#1 2010-10-03 05:31:29

tknoeller
Member
Registered: 2007-02-27
Posts: 17

IMDB parser failing

Hi Tien,

Looks like the IMDB is starting to fail to parse on a couple of movies that I have tried recently.  I am still using v1.4.3, but installed a fresh v1.6.1 to see if an upgrade would help.  It did not.

The two movie examples I have are these.  (Don't judge. smile)

    Bride Wars - http://www.imdb.com/title/tt0901476/
    Four Rooms - http://www.imdb.com/title/tt0113101/

Both movies get a title that includes the year and the imdb name, they both get the year filled in, and they both get nothing else.
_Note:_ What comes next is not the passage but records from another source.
Relaxed structures: Sc2MnTiO6

In Sc2MnTiO6, one Mn atom in 4 was replaced by Cr, Cu or Ag. All runs used one cell of 40 atoms, in which the atoms and the lattice relaxed.

Sc2MnTiO6 (R3), spin-polarized, relaxed in r2SCAN:
{"group": "R3", "cell": {"a": 5.25, "c": 14.116}, "sites": [["Mn", "3a", 0, 0, 0.9997], ["O", "9b", 0.0042, 0.3623, 0.7827], ["O", "9b", 0.047, 0.6721, 0.2767], ["Sc", "3a", 0, 0, 0.2169], ["Sc", "3a", 0, 0, 0.7169], ["Ti", "3a", 0, 0, 0.5093]]}

Sc2MnTiO6 (R3), spin-polarized, relaxed in PBEsol:
{"group": "R3", "cell": {"a": 5.219, "c": 14.02}, "sites": [["Mn", "3a", 0, 0, 0.9995], ["O", "9b", 0.0011, 0.71, 0.3898], ["O", "9b", 0.0313, 0.3398, 0.5512], ["Sc", "3a", 0, 0, 0.2828], ["Sc", "3a", 0, 0, 0.7827], ["Ti", "3a", 0, 0, 0.4908]]}

Cr substituting for Mn in Sc2MnTiO6 (R3), 1 in 4, spin-polarized, relaxed in r2SCAN:
{"group": "R3", "cell": {"a": 10.47, "c": 14.071}, "sites": [["Cr", "3a", 0, 0, 0.0131], ["Mn", "9b", 0.1671, 0.335, 0.3343], ["O", "9b", 0.0046, 0.1471, 0.6103], ["O", "9b", 0.0133, 0.8447, 0.4494], ["O", "9b", 0.0154, 0.3442, 0.4489], ["O", "9b", 0.0203, 0.1802, 0.9441], ["O", "9b", 0.0223, 0.6884, 0.9418], ["O", "9b", 0.1534, 0.6697, 0.4476], ["O", "9b", 0.1594, 0.1458, 0.1112], ["O", "9b", 0.1671, 0.477, 0.9427], ["Sc", "3a", 0, 0, 0.2197], ["Sc", "3a", 0, 0, 0.7178], ["Sc", "9b", 0.0004, 0.5003, 0.7174], ["Sc", "9b", 0.1676, 0.8323, 0.5507], ["Ti", "3a", 0, 0, 0.5099], ["Ti", "9b", 0.0012, 0.5007, 0.5096]]}

Cr substituting for Mn in Sc2MnTiO6 (R3), 1 in 4, spin-polarized, relaxed in PBEsol:
{"group": "R3", "cell": {"a": 10.411, "c": 13.98}, "sites": [["Cr", "3a", 0, 0, 0.0133], ["Mn", "9b", 0.1671, 0.3347, 0.335], ["O", "9b", 0.0021, 0.1466, 0.6105], ["O", "9b", 0.0146, 0.8446, 0.4489], ["O", "9b", 0.0162, 0.3444, 0.4483], ["O", "9b", 0.0208, 0.1797, 0.9439], ["O", "9b", 0.0225, 0.6867, 0.942], ["O", "9b", 0.1535, 0.6708, 0.4471], ["O", "9b", 0.1593, 0.145, 0.1109], ["O", "9b", 0.1653, 0.477, 0.9431], ["Sc", "3a", 0, 0, 0.2197], ["Sc", "3a", 0, 0, 0.7181], ["Sc", "9b", 0.0008, 0.5007, 0.7176], ["Sc", "9b", 0.1674, 0.335, 0.551], ["Ti", "3a", 0, 0, 0.5096], ["Ti", "9b", 0.0013, 0.5006, 0.5097]]}

Cu substituting for Mn in Sc2MnTiO6 (R3), 1 in 4, spin-polarized, relaxed in r2SCAN:
{"group": "R3", "cell": {"a": 10.471, "c": 14.12}, "sites": [["Cu", "3a", 0, 0, 0.9646], ["Mn", "9b", 0.0023, 0.5007, 0.0038], ["O", "9b", 0.0007, 0.1454, 0.6108], ["O", "9b", 0.0128, 0.8442, 0.4502], ["O", "9b", 0.0179, 0.3459, 0.4474], ["O", "9b", 0.0212, 0.1926, 0.9428], ["O", "9b", 0.0213, 0.6877, 0.9459], ["O", "9b", 0.1542, 0.6705, 0.4494], ["O", "9b", 0.1658, 0.4796, 0.9434], ["O", "9b", 0.1694, 0.1562, 0.1205], ["Sc", "3a", 0, 0, 0.2121], ["Sc", "3a", 0, 0, 0.717], ["Sc", "9b", 0.0016, 0.5026, 0.2186], ["Sc", "9b", 0.0068, 0.504, 0.7177], ["Ti", "3a", 0, 0, 0.5089], ["Ti", "9b", 0.1645, 0.3334, 0.8433]]}

Cu substituting for Mn in Sc2MnTiO6 (R3), 1 in 4, spin-polarized, relaxed in PBEsol:
{"group": "R3", "cell": {"a": 10.408, "c": 14.017}, "sites": [["Cu", "3a", 0, 0, 0.9613], ["Mn", "9b", 0.0024, 0.5005, 0.0057], ["O", "9b", 0.013, 0.8437, 0.4502], ["O", "9b", 0.0201, 0.3453, 0.4456], ["O", "9b", 0.0221, 0.194, 0.9422], ["O", "9b", 0.0226, 0.6844, 0.9464], ["O", "9b", 0.1463, 0.0011, 0.6114], ["O", "9b", 0.153, 0.6716, 0.4482], ["O", "9b", 0.1626, 0.4802, 0.9435], ["O", "9b", 0.1689, 0.1547, 0.1203], ["Sc", "3a", 0, 0, 0.2122], ["Sc", "3a", 0, 0, 0.7181], ["Sc", "9b", 0.0017, 0.5039, 0.2197], ["Sc", "9b", 0.0079, 0.5053, 0.7181], ["Ti", "3a", 0, 0, 0.5093], ["Ti", "9b", 0.1626, 0.3334, 0.8432]]}

Ag substituting for Mn in Sc2MnTiO6 (R3), 1 in 4, spin-polarized, relaxed in r2SCAN:
{"group": "R3", "cell": {"a": 10.52, "c": 14.144}, "sites": [["Ag", "3a", 0, 0, 0.9854], ["Mn", "9b", 0.0028, 0.4988, 0.0026], ["O", "9b", 0.0155, 0.8467, 0.4498], ["O", "9b", 0.019, 0.3445, 0.4436], ["O", "9b", 0.0195, 0.6828, 0.9472], ["O", "9b", 0.0227, 0.2108, 0.9409], ["O", "9b", 0.1453, 0.0016, 0.6105], ["O", "9b", 0.1554, 0.6682, 0.4526], ["O", "9b", 0.1703, 0.485, 0.9427], ["O", "9b", 0.1716, 0.1601, 0.1205], ["Sc", "3a", 0, 0, 0.2107], ["Sc", "3a", 0, 0, 0.7185], ["Sc", "9b", 0.0018, 0.5036, 0.7163], ["Sc", "9b", 0.0028, 0.5047, 0.2181], ["Ti", "3a", 0, 0, 0.5095], ["Ti", "9b", 0.1604, 0.3338, 0.842]]}

Ag substituting for Mn in Sc2MnTiO6 (R3), 1 in 4, spin-polarized, relaxed in PBEsol:
{"group": "R3", "cell": {"a": 10.462, "c": 14.06}, "sites": [["Ag", "3a", 0, 0, 0.9855], ["Mn", "9b", 0.0028, 0.4986, 0.0033], ["O", "9b", 0.0164, 0.8467, 0.4492], ["O", "9b", 0.0202, 0.6815, 0.9473], ["O", "9b", 0.0202, 0.3445, 0.4429], ["O", "9b", 0.0225, 0.2098, 0.9412], ["O", "9b", 0.1468, 0.0033, 0.6106], ["O", "9b", 0.1552, 0.6688, 0.4522], ["O", "9b", 0.1683, 0.4848, 0.9428], ["O", "9b", 0.1708, 0.1594, 0.1203], ["Sc", "3a", 0, 0, 0.211], ["Sc", "3a", 0, 0, 0.7187], ["Sc", "9b", 0.0019, 0.5038, 0.7165], ["Sc", "9b", 0.0029, 0.5053, 0.2183], ["Ti", "3a", 0, 0, 0.5095], ["Ti", "9b", 0.1599, 0.3338, 0.8418]]}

    Four Rooms (1995) - IMDb
    Bride Wars (2009) - IMDb

If the fix it easy, could you backport it to 1.4.3?   My centos5 box does not like the 1.6.1 noarch.rpm install.  And a source install fails on a GTK2 tooltips error when trying clicking on the "fetch" button when adding a new movie.  I am seriously thinking about moving to Ubuntu soon, which has a supported package.  But until I do, a backport to 1.4.3 would be really appreciated.

Please let me know if I can do any debugging to help figure out what the problem is.

Thanks!

Offline

 

#2 2010-10-07 23:25:19

vong
Member
Registered: 2008-09-24
Posts: 11

Re: IMDB parser failing

IMDB has recently updated their layout, so I am thinking that it is just the parsing engine needs to be updated.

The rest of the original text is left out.